===== Extract =====

On receiving such an emotica, for example, a 'smiley', the subscriber can prioritise his messages, simplifying the common problems of a jammed voicemail box and missing important calls.

He can skip the cumbersome process of having to go through the entire voicemail content to sort out the urgent ones.

One can also start the day on a happy note by sorting the 'happy' messages first, say MIT researchers Zeynep Inanoglu and Ron Caneel of the Media Lab who designed it and recently published in the science journal Newscientist.com.

According to the research, the first of its kind, "the first ten seconds of voicemail messages were used for labelling and training."

Based on a study by scientists Whittaker, Hirshbeg et al, (All Talk and All Action) which claims that human beings choose in the first 10 seconds whether to stop or keep listening to the voice, 361 message labels were compared with a previously stored data bank of hundreds of voice messages according to their 'pitch,' 'loudness' and 'rhythm.'

By extracting 'salient acoustic features' from various voicemails, the researchers decided to consider four 'axes' in voicemail correspondence. They have categorised these axes as 'valence' (happy, sad) 'activation' (calm, excited) urgency, formality and informality, the researchers say.

During trial runs on real messages, the software was actually able to distinguish between emotions ranging from excited and calm, happy and sad, but faltered during the formal and informal and urgent and non-urgent tones.

=====

To do: List every person mentioned by name in the text about sorting voicemail by emotion.

===== Listed records =====

Relaxed surfaces of Zn2BeO3 (Cmc21)

Miller indices refer to the conventional cell with roughly a = 9.3 Å, b = 5.3 Å, c = 4.8 Å. A slab's termination, or an adsorbate's site, needn't be the most stable one. Unless it was free, the lattice is the bulk crystal's, which may come from another functional.

A (100) slab (10 Be, 30 O and 20 Zn atoms), relaxed in r2SCAN+rVV10 with the first 24 atoms held:
60
Lattice="4.8421 0 0 0 5.2804 0 0 0 35.4946" pbc="T T F"
Zn 2.421 1.711 14.667
Zn 0 3.57 14.667
O 0.443 1.657 14.785
O 2.864 3.623 14.785
O 3.172 0.64 16.13
Be 4.828 0.823 16.13
Be 2.407 4.457 16.13
O 0.751 4.64 16.13
O 0.443 1.657 17.475
O 2.864 3.623 17.475
Zn 2.421 1.711 17.593
Zn 0 3.57 17.593
Zn 0 0.93 19.246
Zn 2.421 4.351 19.246
O 2.864 0.983 19.365
O 0.443 4.298 19.365
Be 2.407 1.817 20.71
O 0.751 2 20.71
O 3.172 3.28 20.71
Be 4.828 3.464 20.71
O 2.864 0.983 22.055
O 0.443 4.298 22.055
Zn 0 0.93 22.173
Zn 2.421 4.351 22.173
O 3.23 0.595 7.059
O 0.809 4.686 7.059
Be 4.737 0.61 7.281
Be 2.316 4.67 7.281
O 0.447 1.664 8.324
O 2.868 3.616 8.324
Zn 2.414 1.738 8.369
Zn 4.835 3.542 8.369
Zn 4.829 0.923 10.112
Zn 2.407 4.358 10.112
O 2.852 0.992 10.189
O 0.431 4.289 10.189
Be 2.403 1.815 11.542
Be 4.824 3.466 11.542
O 0.748 2.002 11.554
O 3.169 3.279 11.554
O 2.861 0.982 12.892
O 0.44 4.298 12.892
Zn 4.839 0.93 13.017
Zn 2.417 4.351 13.017
Zn 2.422 1.712 23.828
Zn 0.001 3.569 23.828
O 0.445 1.656 23.945
O 2.866 3.624 23.945
O 3.172 0.646 25.29
Be 4.828 0.817 25.282
Be 2.407 4.464 25.282
O 0.751 4.634 25.29
O 0.45 1.649 26.639
O 2.871 3.632 26.639
Zn 2.42 1.731 26.774
Zn 4.841 3.549 26.774
Zn 4.714 0.76 28.277
Zn 2.293 4.52 28.277
O 2.868 1.026 28.529
O 0.447 4.254 28.529

A (010) slab (12 Be, 36 O and 24 Zn atoms), relaxed in r2SCAN+rVV10 with the first 24 atoms held:
72
Lattice="4.8421 0 0 0 9.16 0 0 0 28.501" pbc="T T F"
O 3.172 0 12.25
Be 4.828 0 12.434
Zn 0 3.117 12.54
Zn 0 6.043 12.54
O 2.864 3.235 12.593
O 2.864 5.925 12.593
O 0.443 1.345 13.268
Zn 2.421 1.463 13.321
Zn 2.421 7.697 13.321
O 0.443 7.815 13.268
Be 2.407 4.58 13.427
O 0.751 4.58 13.61
O 3.172 4.58 14.891
Be 4.828 4.58 15.074
O 2.864 1.345 15.233
Zn 0 1.463 15.18
Zn 0 7.697 15.18
O 2.864 7.815 15.233
O 0.443 3.235 15.908
O 0.443 5.925 15.908
Zn 2.421 3.117 15.961
Zn 2.421 6.043 15.961
Be 2.407 0 16.067
O 0.751 0 16.251
O 3.192 0 7.067
O 2.833 3.243 7.316
O 2.833 5.917 7.316
Be 4.617 0 7.514
Zn 4.675 3.09 7.499
Zn 4.675 6.07 7.499
Zn 2.398 1.491 7.93
Zn 2.398 7.669 7.93
O 0.445 1.335 7.989
O 0.445 7.825 7.989
Be 2.401 4.58 8.073
O 0.731 4.58 8.314
O 3.176 4.58 9.624
Be 4.814 4.58 9.829
O 2.858 1.345 9.937
Zn 4.82 1.466 9.949
Zn 4.82 7.694 9.949
O 2.858 7.815 9.937
O 0.449 3.236 10.625
O 0.449 5.924 10.625
Zn 2.431 3.107 10.666
Zn 2.431 6.053 10.666
Be 2.414 0 10.764
O 0.752 0 10.971
O 3.173 0 17.53
Be 4.836 0 17.737
Zn 0.01 3.107 17.835
Zn 0.01 6.053 17.835
O 2.87 3.236 17.876
O 2.87 5.924 17.876
O 0.437 1.345 18.564
Zn 2.399 1.466 18.552
Zn 2.399 7.694 18.552
O 0.437 7.815 18.564
Be 2.393 4.58 18.672
O 0.755 4.58 18.877
O 3.152 4.58 20.187
Be 4.822 4.58 20.428
O 2.866 1.335 20.512
O 2.866 7.825 20.512
Zn 4.819 1.491 20.571
Zn 4.819 7.669 20.571
Be 2.196 0 20.987
Zn 2.254 3.09 21.002
Zn 2.254 6.07 21.002
O 0.412 3.243 21.185
O 0.412 5.917 21.185
O 0.771 0 21.434

A (310) slab (12 Be, 36 O and 24 Zn atoms), relaxed in r2SCAN+rVV10 with the first 24 atoms held:
72
Lattice="4.8421 0 0 0 9.1495 0 0 0 28.4541" pbc="T T F"
O 0.443 0.768 12.256
Zn 2.421 0.755 12.385
Be 2.407 3.865 12.493
Zn 2.421 6.792 12.495
O 0.751 4.024 12.585
O 0.443 6.686 12.57
O 2.864 2.47 13.24
O 3.172 5.132 13.226
Zn 0 2.365 13.316
Be 4.828 5.291 13.318
Zn 0 8.401 13.425
O 2.864 8.388 13.554
O 0.443 5.34 14.9
Zn 2.421 5.327 15.029
Zn 2.421 2.214 15.138
Be 2.407 8.437 15.137
O 0.443 2.108 15.214
O 0.751 8.595 15.228
O 3.172 0.554 15.869
O 2.864 7.041 15.884
Be 4.828 0.713 15.961
Zn 0 6.936 15.959
Zn 0 3.823 16.069
O 2.864 3.81 16.198
O 0.409 0.772 6.954
Zn 2.24 0.798 7.304
O 0.428 6.675 7.31
O 0.808 4.04 7.419
Zn 2.281 6.723 7.443
Be 2.29 3.882 7.602
Zn 0.007 2.39 7.902
O 2.889 2.482 7.948
O 3.183 5.117 7.969
Be 0.017 5.297 8.005
Zn 4.832 8.387 8.033
O 2.863 8.386 8.232
O 0.442 5.362 9.664
Zn 2.408 5.345 9.836
O 0.441 2.115 9.902
Zn 2.403 2.209 9.89
Be 2.393 8.452 9.856
O 0.754 8.613 9.916
O 3.173 0.558 10.572
Be 4.839 0.725 10.648
O 2.868 7.071 10.596
Zn 0.009 6.976 10.665
Zn 0.013 3.813 10.768
O 2.872 3.804 10.917
O 0.451 0.774 17.537
Zn 2.434 0.766 17.686
Be 2.418 3.853 17.806
Zn 2.43 6.752 17.79
O 0.752 4.02 17.882
O 0.447 6.657 17.858
O 3.175 5.114 18.538
Zn 4.824 2.369 18.564
O 2.862 2.463 18.552
Be 4.814 5.275 18.599
Zn 4.829 8.383 18.618
O 2.863 8.366 18.791
O 0.442 5.341 20.222
Zn 2.411 5.341 20.421
Be 2.438 8.431 20.45
O 0.468 2.096 20.506
O 0.762 8.611 20.485
Zn 2.428 2.188 20.552
Be 4.711 0.696 20.852
O 3.229 0.538 21.035
Zn 4.702 7.005 21.011
Zn 4.661 3.78 21.15
O 2.849 7.052 21.144
O 2.831 3.807 21.5

A (110) slab (10 Be, 30 O and 20 Zn atoms), relaxed in r2SCAN+rVV10 with the first 24 atoms held:
60
Lattice="4.8421 0 0 0 5.2865 0 0 0 35.7045" pbc="T T F"
Zn 0 3.051 13.352
O 2.864 2.975 13.457
Zn 0 0.515 14.814
O 2.864 0.644 14.801
Be 2.407 2.226 14.852
O 0.751 2.317 15.01
O 3.172 2.957 16.119
Be 4.828 3.048 16.278
O 0.443 4.63 16.329
Zn 2.421 4.759 16.316
O 0.443 2.299 17.673
Zn 2.421 2.224 17.778
Zn 0 0.401 17.927
O 2.864 0.326 18.032
Zn 0 3.152 19.388
O 2.864 3.281 19.376
Be 2.407 4.863 19.426
O 0.751 4.955 19.585
O 3.172 0.308 20.694
Be 4.828 0.399 20.853
O 0.443 1.981 20.904
Zn 2.421 2.11 20.891
O 0.443 4.937 22.247
Zn 2.421 4.861 22.353
O 3.228 2.98 7.056
O 0.447 4.653 7.176
Zn 2.305 4.583 7.273
Be 4.67 3.267 7.429
O 0.47 2.33 8.534
Zn 2.431 2.188 8.619
Zn 4.837 0.441 8.716
O 2.869 0.313 8.862
O 2.865 3.283 10.232
Zn 0.001 3.18 10.273
Be 2.405 4.867 10.272
O 0.749 4.983 10.415
O 3.172 0.317 11.537
Be 4.83 0.412 11.692
Zn 2.423 2.118 11.744
O 0.445 1.992 11.76
O 0.443 4.948 13.092
Zn 2.422 4.874 13.199
Zn 0.001 3.038 22.505
O 2.865 2.963 22.613
O 2.866 0.634 23.945
Zn 0.002 0.507 23.961
Be 2.409 2.213 24.013
O 0.751 2.308 24.168
O 3.17 2.929 25.289
Be 4.826 3.045 25.432
Zn 2.422 4.732 25.431
O 0.444 4.628 25.473
O 0.448 2.312 26.843
Zn 2.416 2.184 26.988
Zn 0.01 0.437 27.085
O 2.891 0.296 27.171
Be 2.249 4.644 28.275
Zn 4.726 3.328 28.431
O 2.868 3.259 28.528
O 0.807 4.932 28.649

=====

Answer to the exercise: Zeynep Inanoglu, Ron Caneel, Whittaker, Hirshbeg